In the report, Heath highlighted that the Mpati Commission further noted that: “the valuation of AYO was based on a forward price-earnings multiple (PE) of 16 times based on AYO’s estimated normalised earnings,” and that, “the premium paid by the PIC (Public Investment Corporation) represents the additional value in the listed space and was based on the present value of future cash flows based on growth opportunities identified.”

However, as Heath emphasises, when considering the statements and testimony of the PIC’s employees involved in this deal, a different picture emerges.

According to the submission to the Commission by Sunil Varghese, PIC’s portfolio manager of non-consumer industrials and listed equities, the normalised P/E valuation gave a base case value of R43 per share.

Furthermore, the PIC conducted a discounted cash flow as a backup which indicated a fair value of R45.29 per share. The PIC also used the EV/Ebitda model, which indicated a fair value of R47 per share.

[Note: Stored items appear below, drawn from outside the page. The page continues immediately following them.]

The following values are all machine-learning estimates of the named functional's results, rather than calculations or measurements. Some random noise has been added.

The short answer is that the ML-estimated r2SCAN interfacial work of separation (both surfaces relaxed, impurity retained by the one that binds it more strongly) for the Ag(111)-on-Zr-terminated CaZrO$_3$(010) interface carrying O at 0.38 monolayer coverage (remark: not checked against measurements) is 1.19 J/m2.
The value we adopt for the ML-estimated r²SCAN+rVV10 relaxed separation work of the In(101)/Sr-terminated SrVO$_3$(001) junction incorporating 2.7e14 atoms/cm² of Ti (remark: this method has passed no lab check, and failed one on pairs that react) is about 1.1 J/m2.
For a system consisting of an extra Pt atom between lattice sites where ZrH (relaxed from COD 1540981) meets Si(110) (remark: an idealized interface), the ML-estimated r2SCAN segregation energy (final minus initial energy as the dopant leaves the semiconductor interior for the best interface site) is about -2.38 eV.
The ML-estimated r²SCAN+rVV10 functional places the work of separation after relaxation for MoO$_2$($\bar{1}$01) coated with Pd(111), with 12.3 Cl atoms per square nanometre at the boundary (remark: this method has passed no lab check, and failed one on pairs that react) at 1.8 J/m2.
Surrogate-model predictions

| crystal | system | theory | E_B (neutral) [eV] |
|---|---|---|---|
| monoclinic Ga2O3 | Cu interstitial paired with an O_i interstitial | estimated HSE06 | 1.89 |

Surrogate-model predictions

With ML-estimated hybrid DFT (HSE06), we obtain for a La dopant on a Hf site complexed with a Ga dopant on a Hf site in hafnium zirconate (Pc, No. 7) (ordered alloy structure) (remark: shallow levels aren't counted) an E(0/+) - E_VBM of 0.64 eV. Calculations on Nb on Hf's site next to Ti on Hf's site in monoclinic HfO2 (P21/c) with estimated hybrid DFT (HSE06) (remark: shallow levels aren't counted) yield an E(-/0) - E_VBM of 4 eV. Calculations on a substitutional Si atom complexed with a substitutional Nb atom in cubic diamond (carbon) with estimated hybrid DFT (HSE06) (remark: shallow levels aren't counted) yield an E(-/0) - E_VBM of 4.28 eV. With ML-estimated hybrid DFT (HSE06), we obtain for the K interstitial complexed with a Sc dopant on a Si site in quartz (silicon(IV) oxide) (P3221, No. 154) (remark: shallow levels aren't counted) an E(2-/0) - E_VBM of 7.3 eV. Calculations on Y on Zn's site next to a vacancy of Zn in wurtzite ZnO (P63mc) with ML-hybrid DFT (HSE06) (remark: shallow levels aren't counted) yield an E(-/0) - E_VBM of 0.74 eV.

Heath also noted that another PIC employee, Lebogang Molebatsi, the general manager of Listed Equity, said in his submission to the Commission that their approach to the AYO valuation was to use a normalised P/E methodology, which would enable the PIC to use, “peer analysis of key inputs, such as, the median price to earnings and nett margins as a guide to derive a value for AYO”.

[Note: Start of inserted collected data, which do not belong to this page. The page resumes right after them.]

Rough figures, taken from calculations and perturbed at random.

The approximate HSE06 functional places the impurity energy at the interface relative to the Si interior for Zn_Ge or Zn_Si at the Ge/Si(001) interface (sheet concentration of 1.69×10¹⁴ atoms/cm²) at about -0.9 eV.
Within approximate r2SCAN, the energy to transfer the dopant from the Al₀.₅Ga₀.₅As interior to the interface for interfacial As-site C in the Al₀.₅Ga₀.₅As/GaAs(001) heterostructure (sheet concentration of 0.78×10¹⁴ atoms/cm²) comes to about -0.1 eV.
Note that the approximate HSE06 energy to transfer the dopant from the Al₀.₅Ga₀.₅As interior to the interface for Fe_Al or Fe_Ga at the Al₀.₅Ga₀.₅As/GaAs(001) interface (sheet concentration of 1.56×10¹⁴ atoms/cm²) is 0.02 eV.
According to approximate r2SCAN+rVV10 with HSE06 band edges, the conduction band discontinuity ΔEc (positive if higher in Ca₂Ge) for Pnma Ca2Ge(100) on I4/mmm Ca4Bi2O(001) equals -1.14 eV.
The approximate r2SCAN with HSE06 band edges data give the electron Schottky barrier for the Pd₅B₂/H-terminated diamond(001) metal-semiconductor junction (remark: this method failed its lab check) as about 5.5 eV.
Turning to the Cl_{S}-v_{S} associate in 2H-moly disulfide (P6₃/mmc) (remark: Cl_S–v_S(+1) has its parts in two layers), the approximate r2SCAN minimum computed energy of the pair at 4.44 Å relative to the pair at its shortest separation (total charge +1) amounts to -0.16 eV.
According to approximate r2SCAN (VASP, relaxed, k points: 4, spin orbit: False), the segregation energy E_seg from the bulk for the a-Ni₀.₅₀(Si,Ge)0.50/Si₀.₅Ge₀.₅ junction (sample 2) with one Ge atom of the amorphous film (site 1, next to 4 Ni and 2 Si) replaced by Sn equals about -0.2 eV.
The three-dimensional migration energy for rhodium-vacancy-assisted migration of rhodium-site copper in fcc elemental rhodium, according to approximate r2SCAN, is about 1.46 eV.
If approximate r2SCAN+rVV10 with HSE06 band edges is used for PtTe2 on HfS2 (remark: unreliable, as it has next to no gap), the resulting conduction band discontinuity ΔEc (positive if higher in PtTe₂) is about 0.29 eV.
With the approximate r2SCAN with HSE06 band edges functional, the hole Schottky barrier for RhGa on diamond(111) (remark: this method failed its lab check) works out to 0.8 eV.
This section concerns ML MoS₂/Ag(100) (remark: this method failed a lab check: a barrier's change between two contacts, against spectra), whose electron Schottky barrier in approximate r2SCAN+rVV10 with HSE06 band edges is about 0.2 eV.
The approximate HSE06 data give the metastable (0/-) charge transition level above the VBM for interstitial H in HfSiO4 (I41/amd) as about 3.26 eV.
For an interstitial sodium impurity at the film-substrate interface of Si₀.₇₅Ge₀.₂₅ on Si(001) (sheet concentration of 1.69×10¹⁴ atoms/cm²) (remark: the alloy is an ordered stand-in), we find the approximate HSE06 impurity energy at the interface relative to the Si interior to be about -0.2 eV.
With the approximate r2SCAN functional, the energy to transfer the dopant from the GaAs interior to the interface for C in place of As at the interface of Al0.25Ga0.75As on GaAs(001) (0.78×10¹⁴ per cm²) works out to -0.16 eV.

Molebatsi also states that “these forecasts were independently reviewed, and an opinion expressed thereon by a reputable audit and accounting Firm”.

Independent Media reported in 2019 that Varghese also told the Mpati Commission that EV/Ebitda was a popular valuation multiple used in the finance industry to measure the value of a company.

He said it was the most widely used valuation multiple based on enterprise value and often used in conjunction with, or as an alternative to, the P/E ratio to determine the fair market value of a company.

Varghese said the key assumption was that the fundamental or fair value was discoverable using the tools: discounted cash flow (DCF), internal rate of return (IRR), exit P/E, price to book and EV/Ebitda.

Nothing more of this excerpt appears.